(The task):
Answer these questions from the PubNub interview.
1. What kind of network does PubNub describe itself as?
2. What existing kind of network is PubNub's global network compared to?
3. Which three kinds of applications outside IoT are named as receiving the streams?

Secure IoT Data Stream MGMT: Interview with PubNub co-founder and CEO Todd Greene
First off, can you give us a little background on PubNub?
PubNub is a Data Stream Network. We are focused on all types of applications on the Internet that need to consume or generate data streams.
It’s a relatively broad, abstract concept, but if you drill it down into different industry verticals, it turns out that we’ve been pretty well-timed in the market. More and more applications, both in and out of the Internet of Things (IoT), are ones where there are streams of data coming off of devices and streams of data that devices are needing to consume. Devices used to send data once in a while or request data once in a while from a server, but now there’s this constant emitting of streams of data.
What we wanted to do was build a global network—like a Content Delivery Network, but specifically for streams of data—and offer services on the streams.
We can replicate those streams around the world, with low latency, and deliver them to everything from connected car applications, to Smart Home applications, to things outside of IoT like multi-player games, financial services applications and telecom applications.

(Supplied data):
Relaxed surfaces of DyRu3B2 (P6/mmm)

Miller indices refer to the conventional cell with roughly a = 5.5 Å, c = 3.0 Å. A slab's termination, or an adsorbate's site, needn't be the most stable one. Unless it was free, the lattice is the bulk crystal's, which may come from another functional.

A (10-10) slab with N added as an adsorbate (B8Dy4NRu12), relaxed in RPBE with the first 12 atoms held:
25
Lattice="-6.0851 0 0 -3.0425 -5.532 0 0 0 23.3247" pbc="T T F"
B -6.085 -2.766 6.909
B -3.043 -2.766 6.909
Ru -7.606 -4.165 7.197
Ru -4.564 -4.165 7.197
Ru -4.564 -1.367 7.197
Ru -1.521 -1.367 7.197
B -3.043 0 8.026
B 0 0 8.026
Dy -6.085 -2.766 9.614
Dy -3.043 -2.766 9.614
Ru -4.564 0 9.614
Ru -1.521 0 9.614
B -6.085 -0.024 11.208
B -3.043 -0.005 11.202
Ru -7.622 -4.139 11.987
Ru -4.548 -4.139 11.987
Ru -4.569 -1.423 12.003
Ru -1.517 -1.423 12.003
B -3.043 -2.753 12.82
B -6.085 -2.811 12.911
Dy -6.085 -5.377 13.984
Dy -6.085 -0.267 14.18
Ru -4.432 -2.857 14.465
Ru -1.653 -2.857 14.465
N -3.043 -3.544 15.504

--

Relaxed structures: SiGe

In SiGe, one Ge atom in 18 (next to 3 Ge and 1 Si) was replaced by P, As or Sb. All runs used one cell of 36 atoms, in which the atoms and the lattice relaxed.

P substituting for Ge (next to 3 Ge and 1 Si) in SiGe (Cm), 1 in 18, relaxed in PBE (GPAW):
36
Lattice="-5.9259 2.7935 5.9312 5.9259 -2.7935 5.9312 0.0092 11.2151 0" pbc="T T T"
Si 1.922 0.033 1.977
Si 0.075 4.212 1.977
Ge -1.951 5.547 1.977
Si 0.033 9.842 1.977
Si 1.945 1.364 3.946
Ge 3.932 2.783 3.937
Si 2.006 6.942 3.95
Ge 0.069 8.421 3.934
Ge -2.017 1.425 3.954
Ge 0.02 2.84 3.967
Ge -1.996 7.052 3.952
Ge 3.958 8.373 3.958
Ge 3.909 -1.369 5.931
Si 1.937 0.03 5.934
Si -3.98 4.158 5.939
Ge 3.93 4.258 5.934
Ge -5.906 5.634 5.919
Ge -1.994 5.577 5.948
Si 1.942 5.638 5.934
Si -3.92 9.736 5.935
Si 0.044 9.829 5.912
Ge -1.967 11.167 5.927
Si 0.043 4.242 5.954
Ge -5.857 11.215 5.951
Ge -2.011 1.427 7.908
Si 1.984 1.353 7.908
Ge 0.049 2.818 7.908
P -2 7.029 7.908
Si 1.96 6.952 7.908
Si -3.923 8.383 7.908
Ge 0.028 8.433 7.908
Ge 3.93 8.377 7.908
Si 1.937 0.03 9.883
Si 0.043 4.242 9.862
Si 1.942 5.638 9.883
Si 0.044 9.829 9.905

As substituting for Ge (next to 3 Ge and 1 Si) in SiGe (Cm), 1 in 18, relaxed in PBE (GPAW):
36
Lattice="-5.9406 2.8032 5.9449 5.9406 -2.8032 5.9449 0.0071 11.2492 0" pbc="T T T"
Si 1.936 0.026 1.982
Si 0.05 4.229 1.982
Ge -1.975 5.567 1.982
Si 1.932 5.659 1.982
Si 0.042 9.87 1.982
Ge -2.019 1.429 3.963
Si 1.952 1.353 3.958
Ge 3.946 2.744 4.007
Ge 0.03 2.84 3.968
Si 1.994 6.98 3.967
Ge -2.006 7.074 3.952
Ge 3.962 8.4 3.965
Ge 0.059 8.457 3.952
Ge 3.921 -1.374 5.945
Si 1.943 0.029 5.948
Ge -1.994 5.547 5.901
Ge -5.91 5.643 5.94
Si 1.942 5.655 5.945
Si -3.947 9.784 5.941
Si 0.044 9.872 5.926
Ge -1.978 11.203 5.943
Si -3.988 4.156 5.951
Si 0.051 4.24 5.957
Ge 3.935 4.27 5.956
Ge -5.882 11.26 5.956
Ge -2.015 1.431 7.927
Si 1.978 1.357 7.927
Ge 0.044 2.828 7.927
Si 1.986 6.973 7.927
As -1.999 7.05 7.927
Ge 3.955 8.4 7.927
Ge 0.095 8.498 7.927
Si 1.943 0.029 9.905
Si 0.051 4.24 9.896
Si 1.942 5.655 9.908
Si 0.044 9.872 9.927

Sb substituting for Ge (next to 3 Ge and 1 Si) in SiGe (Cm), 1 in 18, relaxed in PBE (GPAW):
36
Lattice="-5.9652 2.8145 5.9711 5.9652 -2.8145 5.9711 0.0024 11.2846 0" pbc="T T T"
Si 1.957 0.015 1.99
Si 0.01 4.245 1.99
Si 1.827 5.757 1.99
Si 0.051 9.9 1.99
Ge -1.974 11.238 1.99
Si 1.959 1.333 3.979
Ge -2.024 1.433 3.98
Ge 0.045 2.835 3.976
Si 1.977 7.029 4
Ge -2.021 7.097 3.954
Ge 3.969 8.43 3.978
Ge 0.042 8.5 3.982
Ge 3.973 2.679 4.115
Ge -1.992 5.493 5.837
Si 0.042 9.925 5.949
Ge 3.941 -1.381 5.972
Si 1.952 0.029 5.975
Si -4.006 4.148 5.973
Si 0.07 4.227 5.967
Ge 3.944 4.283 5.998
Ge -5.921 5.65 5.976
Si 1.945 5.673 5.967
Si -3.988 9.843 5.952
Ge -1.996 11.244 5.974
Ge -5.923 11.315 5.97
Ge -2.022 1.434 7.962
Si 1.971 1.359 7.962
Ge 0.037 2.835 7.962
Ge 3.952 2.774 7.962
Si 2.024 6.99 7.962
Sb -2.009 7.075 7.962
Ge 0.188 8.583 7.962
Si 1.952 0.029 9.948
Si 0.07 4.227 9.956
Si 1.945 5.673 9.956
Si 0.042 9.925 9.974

* * *

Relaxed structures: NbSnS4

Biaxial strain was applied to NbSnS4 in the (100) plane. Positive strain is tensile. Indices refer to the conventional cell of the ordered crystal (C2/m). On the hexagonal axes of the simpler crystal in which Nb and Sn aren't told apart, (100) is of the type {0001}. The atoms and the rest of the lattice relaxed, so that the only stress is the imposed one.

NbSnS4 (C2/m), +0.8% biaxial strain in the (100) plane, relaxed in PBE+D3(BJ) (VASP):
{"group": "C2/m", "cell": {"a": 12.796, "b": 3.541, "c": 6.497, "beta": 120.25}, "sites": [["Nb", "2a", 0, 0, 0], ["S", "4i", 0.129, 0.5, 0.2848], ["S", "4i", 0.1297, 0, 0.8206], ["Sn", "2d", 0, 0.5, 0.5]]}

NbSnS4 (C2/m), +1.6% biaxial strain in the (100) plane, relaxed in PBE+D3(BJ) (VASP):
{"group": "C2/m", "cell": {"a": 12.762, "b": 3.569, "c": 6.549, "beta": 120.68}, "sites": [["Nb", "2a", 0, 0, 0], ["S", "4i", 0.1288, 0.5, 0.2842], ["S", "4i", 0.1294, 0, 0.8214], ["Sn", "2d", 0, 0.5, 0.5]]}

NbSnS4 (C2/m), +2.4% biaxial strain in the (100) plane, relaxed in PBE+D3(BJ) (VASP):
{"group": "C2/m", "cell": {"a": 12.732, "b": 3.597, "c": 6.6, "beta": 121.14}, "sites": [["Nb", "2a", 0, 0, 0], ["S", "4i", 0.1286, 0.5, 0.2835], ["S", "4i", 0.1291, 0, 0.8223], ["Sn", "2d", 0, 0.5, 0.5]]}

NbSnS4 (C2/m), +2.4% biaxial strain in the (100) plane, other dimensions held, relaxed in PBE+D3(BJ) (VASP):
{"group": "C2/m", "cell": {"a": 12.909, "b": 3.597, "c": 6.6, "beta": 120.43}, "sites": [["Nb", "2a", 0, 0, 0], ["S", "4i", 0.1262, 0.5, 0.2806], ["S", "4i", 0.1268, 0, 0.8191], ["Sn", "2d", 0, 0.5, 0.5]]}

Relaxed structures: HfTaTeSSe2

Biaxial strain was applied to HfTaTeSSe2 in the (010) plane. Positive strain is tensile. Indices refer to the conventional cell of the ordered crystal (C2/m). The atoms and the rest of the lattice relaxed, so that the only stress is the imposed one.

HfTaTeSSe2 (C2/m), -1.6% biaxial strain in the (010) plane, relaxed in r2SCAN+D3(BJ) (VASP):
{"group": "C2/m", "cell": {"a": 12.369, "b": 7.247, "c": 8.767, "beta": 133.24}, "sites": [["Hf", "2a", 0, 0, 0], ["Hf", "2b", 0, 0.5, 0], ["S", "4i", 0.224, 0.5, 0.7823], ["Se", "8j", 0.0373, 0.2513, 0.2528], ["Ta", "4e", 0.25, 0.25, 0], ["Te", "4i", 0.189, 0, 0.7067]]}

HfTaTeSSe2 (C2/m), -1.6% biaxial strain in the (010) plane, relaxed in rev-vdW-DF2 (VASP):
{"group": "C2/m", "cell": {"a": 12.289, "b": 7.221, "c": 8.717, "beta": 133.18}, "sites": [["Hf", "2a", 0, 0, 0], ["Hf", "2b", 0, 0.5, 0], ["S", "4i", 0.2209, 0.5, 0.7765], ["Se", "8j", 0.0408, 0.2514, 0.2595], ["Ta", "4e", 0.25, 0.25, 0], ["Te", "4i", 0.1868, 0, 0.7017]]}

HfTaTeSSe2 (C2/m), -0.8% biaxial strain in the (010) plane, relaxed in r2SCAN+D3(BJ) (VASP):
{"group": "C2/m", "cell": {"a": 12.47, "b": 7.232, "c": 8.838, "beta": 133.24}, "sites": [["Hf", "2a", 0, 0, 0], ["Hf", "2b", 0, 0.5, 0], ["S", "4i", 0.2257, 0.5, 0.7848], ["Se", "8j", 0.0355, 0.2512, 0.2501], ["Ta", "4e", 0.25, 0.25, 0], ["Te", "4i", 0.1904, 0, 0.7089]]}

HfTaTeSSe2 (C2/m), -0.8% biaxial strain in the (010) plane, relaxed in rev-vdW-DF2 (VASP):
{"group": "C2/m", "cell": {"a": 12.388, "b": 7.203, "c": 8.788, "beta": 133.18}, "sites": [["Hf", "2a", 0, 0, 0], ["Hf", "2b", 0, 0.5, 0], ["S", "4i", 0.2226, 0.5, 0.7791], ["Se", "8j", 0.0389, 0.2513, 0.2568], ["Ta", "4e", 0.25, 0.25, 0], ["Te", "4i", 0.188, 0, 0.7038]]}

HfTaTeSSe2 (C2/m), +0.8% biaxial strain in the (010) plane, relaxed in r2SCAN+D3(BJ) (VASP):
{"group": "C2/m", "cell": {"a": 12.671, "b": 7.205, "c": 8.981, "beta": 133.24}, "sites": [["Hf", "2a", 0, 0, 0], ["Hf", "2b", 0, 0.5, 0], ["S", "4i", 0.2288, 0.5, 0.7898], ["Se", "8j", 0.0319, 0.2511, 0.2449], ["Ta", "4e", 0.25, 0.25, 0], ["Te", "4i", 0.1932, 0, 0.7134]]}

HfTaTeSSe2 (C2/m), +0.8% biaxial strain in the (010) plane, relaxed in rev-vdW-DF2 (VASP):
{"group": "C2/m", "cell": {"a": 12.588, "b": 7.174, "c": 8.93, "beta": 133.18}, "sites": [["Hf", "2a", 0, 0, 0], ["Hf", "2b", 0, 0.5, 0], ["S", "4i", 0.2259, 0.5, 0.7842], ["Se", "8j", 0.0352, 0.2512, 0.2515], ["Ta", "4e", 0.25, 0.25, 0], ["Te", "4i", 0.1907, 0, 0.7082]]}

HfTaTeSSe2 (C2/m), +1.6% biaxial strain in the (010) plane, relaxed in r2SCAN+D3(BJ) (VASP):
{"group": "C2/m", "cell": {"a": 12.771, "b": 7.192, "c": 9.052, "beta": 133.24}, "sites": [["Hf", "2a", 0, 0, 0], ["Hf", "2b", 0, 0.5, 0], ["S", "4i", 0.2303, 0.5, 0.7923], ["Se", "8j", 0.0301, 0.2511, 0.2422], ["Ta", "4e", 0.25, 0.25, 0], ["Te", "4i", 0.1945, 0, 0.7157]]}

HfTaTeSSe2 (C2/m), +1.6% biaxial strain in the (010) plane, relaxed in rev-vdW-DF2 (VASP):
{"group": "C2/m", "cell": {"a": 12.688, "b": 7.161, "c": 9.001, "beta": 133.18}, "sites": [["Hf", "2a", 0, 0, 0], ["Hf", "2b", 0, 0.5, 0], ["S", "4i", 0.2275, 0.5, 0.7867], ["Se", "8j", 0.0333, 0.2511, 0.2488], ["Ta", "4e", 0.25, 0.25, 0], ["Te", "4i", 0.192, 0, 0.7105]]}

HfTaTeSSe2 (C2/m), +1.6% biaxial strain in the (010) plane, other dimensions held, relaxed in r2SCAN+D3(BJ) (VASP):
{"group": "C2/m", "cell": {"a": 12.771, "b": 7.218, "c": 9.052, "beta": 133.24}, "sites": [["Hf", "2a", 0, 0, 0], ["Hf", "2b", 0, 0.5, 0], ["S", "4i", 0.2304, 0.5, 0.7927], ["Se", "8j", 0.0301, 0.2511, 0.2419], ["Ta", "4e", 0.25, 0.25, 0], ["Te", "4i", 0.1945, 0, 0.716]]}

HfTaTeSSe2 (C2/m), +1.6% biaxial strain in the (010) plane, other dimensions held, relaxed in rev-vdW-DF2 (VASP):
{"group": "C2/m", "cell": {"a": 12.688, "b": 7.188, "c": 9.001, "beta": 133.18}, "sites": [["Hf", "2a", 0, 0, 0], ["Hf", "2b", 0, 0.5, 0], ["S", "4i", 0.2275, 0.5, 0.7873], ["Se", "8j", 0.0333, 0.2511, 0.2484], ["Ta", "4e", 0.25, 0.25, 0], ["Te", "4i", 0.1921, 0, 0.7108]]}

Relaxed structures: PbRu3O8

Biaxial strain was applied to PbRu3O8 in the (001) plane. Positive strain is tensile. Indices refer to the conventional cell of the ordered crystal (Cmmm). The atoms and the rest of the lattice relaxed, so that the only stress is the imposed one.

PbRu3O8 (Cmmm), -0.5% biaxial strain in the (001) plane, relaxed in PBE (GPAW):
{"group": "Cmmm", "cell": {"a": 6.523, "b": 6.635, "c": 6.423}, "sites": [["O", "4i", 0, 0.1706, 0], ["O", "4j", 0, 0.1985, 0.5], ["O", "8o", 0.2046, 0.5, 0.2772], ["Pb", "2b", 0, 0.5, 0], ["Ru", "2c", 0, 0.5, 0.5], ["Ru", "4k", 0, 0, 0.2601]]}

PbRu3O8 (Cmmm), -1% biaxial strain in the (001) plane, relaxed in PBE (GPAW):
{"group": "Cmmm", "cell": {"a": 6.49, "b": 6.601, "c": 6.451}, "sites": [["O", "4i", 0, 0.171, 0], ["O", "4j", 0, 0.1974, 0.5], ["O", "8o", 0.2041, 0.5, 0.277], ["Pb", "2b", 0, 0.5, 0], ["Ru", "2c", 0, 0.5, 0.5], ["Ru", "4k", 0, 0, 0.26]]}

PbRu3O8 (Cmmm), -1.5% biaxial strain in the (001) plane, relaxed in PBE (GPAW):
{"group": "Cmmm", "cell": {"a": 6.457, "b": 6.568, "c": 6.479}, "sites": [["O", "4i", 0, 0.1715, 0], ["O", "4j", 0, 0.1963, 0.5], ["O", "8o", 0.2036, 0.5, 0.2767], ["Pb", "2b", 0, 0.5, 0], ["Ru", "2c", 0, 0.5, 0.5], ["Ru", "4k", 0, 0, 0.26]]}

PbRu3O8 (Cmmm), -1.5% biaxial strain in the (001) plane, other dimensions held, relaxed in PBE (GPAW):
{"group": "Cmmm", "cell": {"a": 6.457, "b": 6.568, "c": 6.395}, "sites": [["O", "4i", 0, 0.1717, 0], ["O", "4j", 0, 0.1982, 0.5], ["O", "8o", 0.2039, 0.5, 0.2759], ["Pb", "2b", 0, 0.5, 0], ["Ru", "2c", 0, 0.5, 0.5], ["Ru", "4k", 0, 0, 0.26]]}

(Solution to this problem):
1. A Data Stream Network.
2. A Content Delivery Network.
3. Multi-player games, financial services applications and telecom applications.